§ **Task to complete**
Scan the records for "rock". Report each line that includes it.

§ **The data**

------------------------------------

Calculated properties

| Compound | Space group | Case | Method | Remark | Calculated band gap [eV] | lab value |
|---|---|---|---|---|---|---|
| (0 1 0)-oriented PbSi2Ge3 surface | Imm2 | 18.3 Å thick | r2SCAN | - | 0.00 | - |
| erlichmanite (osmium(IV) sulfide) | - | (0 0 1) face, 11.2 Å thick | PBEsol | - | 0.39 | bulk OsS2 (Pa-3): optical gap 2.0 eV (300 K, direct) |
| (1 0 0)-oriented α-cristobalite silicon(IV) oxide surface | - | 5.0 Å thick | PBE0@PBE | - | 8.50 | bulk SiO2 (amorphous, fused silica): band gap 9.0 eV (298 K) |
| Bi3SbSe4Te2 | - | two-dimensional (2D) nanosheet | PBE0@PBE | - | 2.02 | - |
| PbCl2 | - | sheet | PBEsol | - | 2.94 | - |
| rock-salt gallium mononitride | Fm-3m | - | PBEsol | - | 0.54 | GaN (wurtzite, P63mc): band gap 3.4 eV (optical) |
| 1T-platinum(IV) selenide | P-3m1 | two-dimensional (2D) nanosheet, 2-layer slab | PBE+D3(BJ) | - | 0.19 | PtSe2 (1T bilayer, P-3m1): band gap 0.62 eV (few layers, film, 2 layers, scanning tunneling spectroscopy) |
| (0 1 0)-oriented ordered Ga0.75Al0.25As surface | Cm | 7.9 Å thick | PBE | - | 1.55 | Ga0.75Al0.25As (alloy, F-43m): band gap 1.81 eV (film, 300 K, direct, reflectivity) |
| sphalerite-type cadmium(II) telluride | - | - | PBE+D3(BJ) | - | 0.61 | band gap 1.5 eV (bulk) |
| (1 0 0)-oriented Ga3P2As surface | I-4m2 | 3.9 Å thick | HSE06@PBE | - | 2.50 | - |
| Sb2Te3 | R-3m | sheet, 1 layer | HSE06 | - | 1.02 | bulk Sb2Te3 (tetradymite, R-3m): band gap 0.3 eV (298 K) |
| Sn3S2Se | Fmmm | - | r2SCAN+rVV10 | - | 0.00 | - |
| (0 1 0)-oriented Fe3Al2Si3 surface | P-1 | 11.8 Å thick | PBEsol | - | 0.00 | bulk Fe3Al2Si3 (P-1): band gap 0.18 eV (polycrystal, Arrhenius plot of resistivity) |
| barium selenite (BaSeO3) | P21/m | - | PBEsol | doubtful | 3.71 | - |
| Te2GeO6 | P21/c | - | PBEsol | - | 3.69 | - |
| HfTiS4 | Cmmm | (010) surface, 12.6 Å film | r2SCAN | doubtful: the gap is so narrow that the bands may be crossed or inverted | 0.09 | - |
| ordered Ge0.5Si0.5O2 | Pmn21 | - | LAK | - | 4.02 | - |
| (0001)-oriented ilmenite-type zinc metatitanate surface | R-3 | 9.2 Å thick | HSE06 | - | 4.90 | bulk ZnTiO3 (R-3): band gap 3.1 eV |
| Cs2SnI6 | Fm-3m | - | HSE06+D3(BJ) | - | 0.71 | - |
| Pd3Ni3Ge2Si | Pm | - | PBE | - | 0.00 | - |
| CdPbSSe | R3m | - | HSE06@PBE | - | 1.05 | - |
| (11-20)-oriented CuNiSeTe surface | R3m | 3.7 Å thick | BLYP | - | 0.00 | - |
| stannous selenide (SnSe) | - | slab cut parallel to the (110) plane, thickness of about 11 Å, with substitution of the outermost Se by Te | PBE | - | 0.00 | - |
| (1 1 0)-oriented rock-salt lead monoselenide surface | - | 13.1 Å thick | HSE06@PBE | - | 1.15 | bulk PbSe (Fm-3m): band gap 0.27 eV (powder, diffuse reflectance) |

------------------------------------

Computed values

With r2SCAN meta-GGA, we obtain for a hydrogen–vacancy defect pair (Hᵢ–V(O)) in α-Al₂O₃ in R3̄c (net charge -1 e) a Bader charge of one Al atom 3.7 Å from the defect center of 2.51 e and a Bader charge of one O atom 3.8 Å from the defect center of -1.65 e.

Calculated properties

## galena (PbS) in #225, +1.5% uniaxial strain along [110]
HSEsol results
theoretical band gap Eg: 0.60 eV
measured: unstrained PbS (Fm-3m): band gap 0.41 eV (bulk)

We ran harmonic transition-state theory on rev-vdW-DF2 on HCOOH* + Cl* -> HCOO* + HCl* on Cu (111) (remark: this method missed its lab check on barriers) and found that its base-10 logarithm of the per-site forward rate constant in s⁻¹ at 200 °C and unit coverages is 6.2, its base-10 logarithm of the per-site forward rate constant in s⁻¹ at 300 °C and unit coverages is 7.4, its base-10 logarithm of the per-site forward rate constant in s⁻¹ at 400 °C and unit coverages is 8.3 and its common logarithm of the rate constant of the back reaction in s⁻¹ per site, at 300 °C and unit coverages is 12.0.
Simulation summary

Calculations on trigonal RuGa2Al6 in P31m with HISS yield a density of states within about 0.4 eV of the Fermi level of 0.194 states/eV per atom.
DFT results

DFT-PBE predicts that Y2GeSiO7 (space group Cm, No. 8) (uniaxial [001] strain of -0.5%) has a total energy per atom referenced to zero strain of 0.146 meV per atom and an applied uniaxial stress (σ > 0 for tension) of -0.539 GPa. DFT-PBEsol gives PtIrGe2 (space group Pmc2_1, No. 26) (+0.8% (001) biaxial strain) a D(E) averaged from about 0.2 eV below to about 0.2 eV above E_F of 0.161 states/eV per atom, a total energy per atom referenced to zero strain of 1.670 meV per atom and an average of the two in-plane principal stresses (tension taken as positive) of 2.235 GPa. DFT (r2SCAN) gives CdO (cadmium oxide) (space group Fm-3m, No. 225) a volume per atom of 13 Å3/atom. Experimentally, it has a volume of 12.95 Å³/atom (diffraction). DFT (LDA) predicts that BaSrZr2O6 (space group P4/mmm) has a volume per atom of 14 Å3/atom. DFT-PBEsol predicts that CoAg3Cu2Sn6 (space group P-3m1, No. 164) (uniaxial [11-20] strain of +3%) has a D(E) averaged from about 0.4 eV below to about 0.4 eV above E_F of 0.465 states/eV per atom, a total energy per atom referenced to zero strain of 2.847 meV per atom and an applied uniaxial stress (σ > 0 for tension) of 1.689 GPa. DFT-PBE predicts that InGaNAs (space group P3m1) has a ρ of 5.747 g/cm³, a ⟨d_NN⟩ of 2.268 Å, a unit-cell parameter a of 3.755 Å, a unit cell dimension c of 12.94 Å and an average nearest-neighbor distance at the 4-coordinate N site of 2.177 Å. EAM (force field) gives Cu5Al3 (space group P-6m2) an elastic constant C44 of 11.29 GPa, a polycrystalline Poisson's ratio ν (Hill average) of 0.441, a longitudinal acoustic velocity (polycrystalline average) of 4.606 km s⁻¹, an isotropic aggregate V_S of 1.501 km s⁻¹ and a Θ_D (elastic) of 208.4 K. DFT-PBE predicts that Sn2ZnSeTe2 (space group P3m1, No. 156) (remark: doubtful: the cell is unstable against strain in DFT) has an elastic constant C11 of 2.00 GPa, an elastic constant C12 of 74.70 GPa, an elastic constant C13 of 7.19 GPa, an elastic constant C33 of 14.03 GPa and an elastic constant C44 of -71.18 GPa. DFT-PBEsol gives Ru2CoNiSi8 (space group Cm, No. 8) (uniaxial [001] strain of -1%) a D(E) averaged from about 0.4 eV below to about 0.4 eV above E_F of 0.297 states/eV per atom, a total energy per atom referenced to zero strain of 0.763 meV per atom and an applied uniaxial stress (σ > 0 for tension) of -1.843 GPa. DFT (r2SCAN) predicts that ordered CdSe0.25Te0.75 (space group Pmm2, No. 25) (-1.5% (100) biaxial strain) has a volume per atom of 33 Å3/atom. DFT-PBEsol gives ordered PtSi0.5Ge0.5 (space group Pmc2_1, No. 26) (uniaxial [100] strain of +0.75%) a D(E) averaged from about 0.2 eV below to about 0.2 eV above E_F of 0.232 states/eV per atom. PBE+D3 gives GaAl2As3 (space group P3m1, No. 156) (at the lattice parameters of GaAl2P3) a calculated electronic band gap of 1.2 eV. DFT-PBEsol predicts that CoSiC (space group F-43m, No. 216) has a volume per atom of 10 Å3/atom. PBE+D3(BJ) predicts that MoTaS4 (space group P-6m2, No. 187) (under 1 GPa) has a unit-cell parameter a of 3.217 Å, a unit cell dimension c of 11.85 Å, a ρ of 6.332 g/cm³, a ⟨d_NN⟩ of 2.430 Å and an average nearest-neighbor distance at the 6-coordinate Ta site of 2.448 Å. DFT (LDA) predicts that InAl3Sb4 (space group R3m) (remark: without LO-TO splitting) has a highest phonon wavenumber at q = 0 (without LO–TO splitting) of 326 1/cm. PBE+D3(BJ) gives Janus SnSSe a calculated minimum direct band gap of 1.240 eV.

------------------------------------

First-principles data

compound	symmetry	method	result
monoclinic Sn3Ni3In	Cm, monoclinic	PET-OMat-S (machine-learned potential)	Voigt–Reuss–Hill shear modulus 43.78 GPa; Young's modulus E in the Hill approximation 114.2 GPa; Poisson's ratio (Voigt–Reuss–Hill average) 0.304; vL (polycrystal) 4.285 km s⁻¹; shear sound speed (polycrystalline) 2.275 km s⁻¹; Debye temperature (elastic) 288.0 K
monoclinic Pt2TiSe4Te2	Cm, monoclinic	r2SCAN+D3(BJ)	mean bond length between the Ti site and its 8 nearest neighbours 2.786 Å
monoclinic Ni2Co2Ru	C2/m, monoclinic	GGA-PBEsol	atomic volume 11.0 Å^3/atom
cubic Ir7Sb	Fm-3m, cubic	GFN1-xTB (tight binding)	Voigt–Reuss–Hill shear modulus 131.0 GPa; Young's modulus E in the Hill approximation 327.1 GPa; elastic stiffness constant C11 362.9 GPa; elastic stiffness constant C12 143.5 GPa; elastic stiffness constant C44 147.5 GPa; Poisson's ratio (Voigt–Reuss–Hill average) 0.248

------------------------------------

§ **Result**
| rock-salt gallium mononitride | Fm-3m | - | PBEsol | - | 0.54 | GaN (wurtzite, P63mc): band gap 3.4 eV (optical) |
| (1 1 0)-oriented rock-salt lead monoselenide surface | - | 13.1 Å thick | HSE06@PBE | - | 1.15 | bulk PbSe (Fm-3m): band gap 0.27 eV (powder, diffuse reflectance) |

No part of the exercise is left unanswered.